Sometimes this problem is caused by rogue jobs that have been submitted to the cluster by mistake. Other times the cluster may simply by overloaded with a high number of I/O hungry jobs.
Mistral monitors application I/O and cluster performance so that jobs exceeding the expected I/O thresholds can be automatically identified and slowed down through I/O throttling.
Whole cluster I/O monitoring
Mistral can monitor application I/O by wrapping up the jobs on the compute node or by intercepting I/O traffic as it passes through an NFS gateway or SMB gateway.
Jobs with higher than expected I/O or higher than expected latency generate an alert.
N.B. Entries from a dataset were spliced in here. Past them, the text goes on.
Machine-learning estimates for materials that may not exist

| crystal | symmetry | system | method | remark | result |
|---|---|---|---|---|---|
| HgBe<sub>3</sub>O<sub>4</sub> | I-4m2 | pair of Hg_Be and Be_Hg antisite defects, charge: 0 | ML-r2SCAN meta-GGA | - | defect formation energy E<sub>form</sub> of a closely spaced antisite pair 1.89 eV |
| K<sub>x</sub>Ag<sub>1−x</sub>NbO<sub>3</sub> (x = 0.5)/LaScO<sub>3</sub> interface grown on BaTiO<sub>3</sub>(001) | - | - | an ML model of a dielectric-dependent hybrid + spin-orbit coupling | this method failed a lab check | conduction-band edge of LaScO<sub>3</sub> above that of K<sub>0.5</sub>Ag<sub>0.5</sub>NbO<sub>3</sub> 3.14 eV |
| IrTaN<sub>2</sub> | R3m | - | ML-r2SCAN meta-GGA | - | formation energy -0.48 eV per atom |
| Tl3BaSr2Br9 | P-3m1 | - | ML-HSE06 hybrid DFT | - | estimated E<sub>g</sub> 4.69 eV |
| Ba<sub>3</sub>SiN<sub>3</sub>H | Cmce | - | ML-DFT (PBEsol) | - | formation energy -0.90 eV per atom |
| Cr<sub>3</sub>Si/GaN(10-10) | - | - | ML-r2SCAN meta-GGA | - | interfacial energy σ 2.59 J/m2 |
| Ca<sub>2</sub>Ga<sub>2</sub>O<sub>2</sub>S<sub>3</sub> | P-3m1 | - | ML-r²SCAN+rVV10 | without LO-TO splitting | highest phonon wavenumber at q = 0 (without LO–TO splitting) 780 cm⁻¹ |
| Hf | P4<sub>1</sub>32 | Zn at infinite dilution | ML-r2SCAN meta-GGA | - | E<sub>sol</sub> relative to the pure solute element -0.03 eV |
| Au<sub>2</sub>Zn<sub>3</sub>(1 1 0) surface | Fdd2 | - | ML-RPBE | - | RPBE adsorption energy of O 0.69 eV |
| interface between Ag(001) and NaCl(110) | - | - | ML-r²SCAN+rVV10 | this method failed a lab check | work of separation (WoS) 0.46 J/m2 |
| PtSe(1 0 1) surface | P4<sub>2</sub>/m | from the bulk band edges | ML-HSE06 hybrid DFT | - | ionization potential (IP) 5.89 eV |
| Sc4Cu3Al | R-3m | - | ML-r2SCAN meta-GGA | - | bare plasma frequency ω<sub>pl</sub> 3.98 eV |
| AlAs0.875P0.125/AlP0.625Sb0.375 on GaAs(001) | - | - | ML-HSE06 + spin-orbit coupling | this method failed a lab check | valence-band edge of AlAs<sub>0.875</sub>P<sub>0.125</sub> above that of AlP<sub>0.625</sub>Sb<sub>0.375</sub> -0.61 eV |
| Ag<sub>2</sub>SiTe<sub>2</sub>S | Cmc2<sub>1</sub> | - | ML-HSE06+D3 | - | formation energy -0.17 eV per atom |
| Nb<sub>6</sub>As<sub>7</sub> | P-6m2 | - | ML-r2SCAN meta-GGA | - | room-temperature resistivity 88 uOhm cm |
| GeIrAs | Pnma | pair of Ir_Ge and Ge_Ir antisite defects, charge: 0 | ML-r2SCAN meta-GGA | - | defect formation energy E<sub>form</sub> of a closely spaced antisite pair 3.43 eV |
| amorphous Si62Ni23Zr15 oxynitride with 13% N | - | - | ML-r²SCAN+rVV10 | a learned potential made the glass | formation energy relative to the pure elements -2.60 eV per atom |
| CaRh2Zn3 | P6/mmm | - | ML-r2SCAN meta-GGA | - | estimated E<sub>g</sub> 0.00 eV |
| V18Sb3OsRh2 | Cmm2 | - | ML-r2SCAN meta-GGA | - | bare plasma frequency ω<sub>pl</sub> 2.30 eV |
| Ag<sub>2</sub>BiAlS<sub>4</sub> | P-31m | - | ML-r2SCAN meta-GGA | - | conduction-band effective mass 0.32 mₑ |
| InSiS<sub>3</sub> | C2/m | F-on-S substitution (F<sub>S</sub>), in the growth limit that most favours this defect | ML-r²SCAN+rVV10 with HSE06 band edges | further charges may be stable | formation energy with the Fermi level at midgap 0.47 eV |
| Rb<sub>2</sub>NiCo<sub>2</sub>S<sub>4</sub>(0 1 2) surface | Fmmm | - | ML-r2SCAN meta-GGA | - | ionization potential (IP) 3.72 eV |
| interface between RuAl(110) and La-terminated La<sub>2</sub>SiO<sub>5</sub>(010) | - | - | ML-r²SCAN+rVV10 | this method failed a lab check | work of separation (WoS) 1.10 J/m2 |
| LiGe<sub>3</sub>P<sub>3</sub>(1 1 0) surface | Pbam | - | ML-r2SCAN meta-GGA | - | surface formation energy 0.37 J/m2 |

Mistral monitors the number of read() and write() operations, the I/O bandwidth for reads and writes and the number of meta-data operations such as open() or stat().
Load balancing for shared storage
As well as monitoring the I/O to detect rogue jobs, Mistral is able to throttle the I/O of problem jobs so that the cluster can recover and all the remaining well-behaved jobs can continue with good performance.
High-priority jobs can be given high limits so that they get a large share of the storage bandwidth. Jobs that do unexpectedly high I/O will be throttled early so that the cluster is not affected.
Once you have built up a picture of how much I/O each job is expected to do, Mistral can build a history of I/O patterns for advanced tuning. This information can be logged by Mistral and used to educate your users and to redesign your work flows and software pipelines to better use your shared storage.